PAGE EXTRACT:
-=-=-

Subject: Re: [SCHED] wrong priority calc - SIMPLE test case
From: MIke Galbraith <efault@gmx.de>
To: Con Kolivas <kernel@kolivas.org>
Cc: Paolo Ornati <ornati@fastwebnet.it>,
       Linux Kernel Mailing List <linux-kernel@vger.kernel.org>,
       Ingo Molnar <mingo@elte.hu>, Nick Piggin <nickpiggin@yahoo.com.au>,
       Andrew Morton <akpm@osdl.org>
In-Reply-To: <5.2.1.1.2.20060127175530.00c3db30@pop.gmx.net>
References: <5.2.1.1.2.20060127175530.00c3db30@pop.gmx.net>
Content-Type: text/plain
Date: Fri, 27 Jan 2006 21:06:08 +0100
Message-Id: <1138392368.7770.72.camel@homer>
Mime-Version: 1.0
Content-Transfer-Encoding: 7bit
Sender: linux-kernel-owner@vger.kernel.org
Content-Length: 13754
Lines: 405

On Fri, 2006-01-27 at 17:57 +0100, Con Kolivas wrote:
> On Saturday 14 January 2006 03:15, Mike Galbraith wrote:
>  > At 01:34 AM 1/14/2006 +1100, Con Kolivas wrote:
>  > >On Saturday 14 January 2006 00:01, Mike Galbraith wrote:
>  > > > At 09:51 PM 1/13/2006 +1100, Con Kolivas wrote:
>  > > > >See my followup patches that I have posted following "[PATCH 0/5]
>  > > > > sched - interactivity updates". The first 3 patches are what you
>  > > > > tested. These patches are being put up for testing hopefully in -mm.
>  > > >
>  > > > Then the (buggy) version of my simple throttling patch will need to
>  > > > come out.  (which is OK, I have a debugged potent++ version)
>  > >
>  > >Your code need not be mutually exclusive with mine. I've simply damped the
>  > >current behaviour. Your sanity throttling is a good idea.
>  >
>  > I didn't mean to imply that they're mutually exclusive, and after doing
>  > some testing, I concluded that it (or something like it) is definitely
>  > still needed.  The version that's in mm2 _is_ buggy however, so ripping it
>  > back out wouldn't hurt my delicate little feelings one bit.  In fact, it
>  > would give me some more time to instrument and test integration with your
>  > changes.
> 
> Ok I've communicated this to Andrew (cc'ed here too) so he should remove your
> patch pending a new version from you.

(Ok, it took a while what with setting up a new test box, testing this
and that, RL etc etc.)

What do you think of the below as an evaluation patch?  It leaves the
bits I'd really like to change (INTERACTIVE_SLEEP() for one), so it can
be switched on and off for easy comparison and regression testing.

-=-=-

HOW TO COMPLETE THIS TASK:
According to the email about the wrong priority calculation, what are the first 3 patches in the "[PATCH 0/5] sched - interactivity updates" series?

GIVEN INFORMATION:
-=-=-

Compound	Space group	Method	Result
Zr2FePdBi2	I-42d, no. 122	DFT (r2SCAN)	electron density-of-states effective mass 1.5 m_0; Nc at room temperature 4.7e+19 cm^-3; energy of the next conduction band above the lowest one 0.00 eV; hole effective mass mp* 1.8 m_0; DOS effective mass m*_DOS (holes) 5.8 m_0; effective density of states for holes at room temperature 3.5e+20 cm^-3
Ca2BiGaO6	P21/c, no. 14	DFT (r2SCAN)	C44 94.2 GPa; C55 70.2 GPa; C66 69.3 GPa; C15 4.0 GPa; C25 10.6 GPa; C35 -12.9 GPa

-=-=-

ANSWER TO THIS EXERCISE:
They are what the recipient of that message had tested.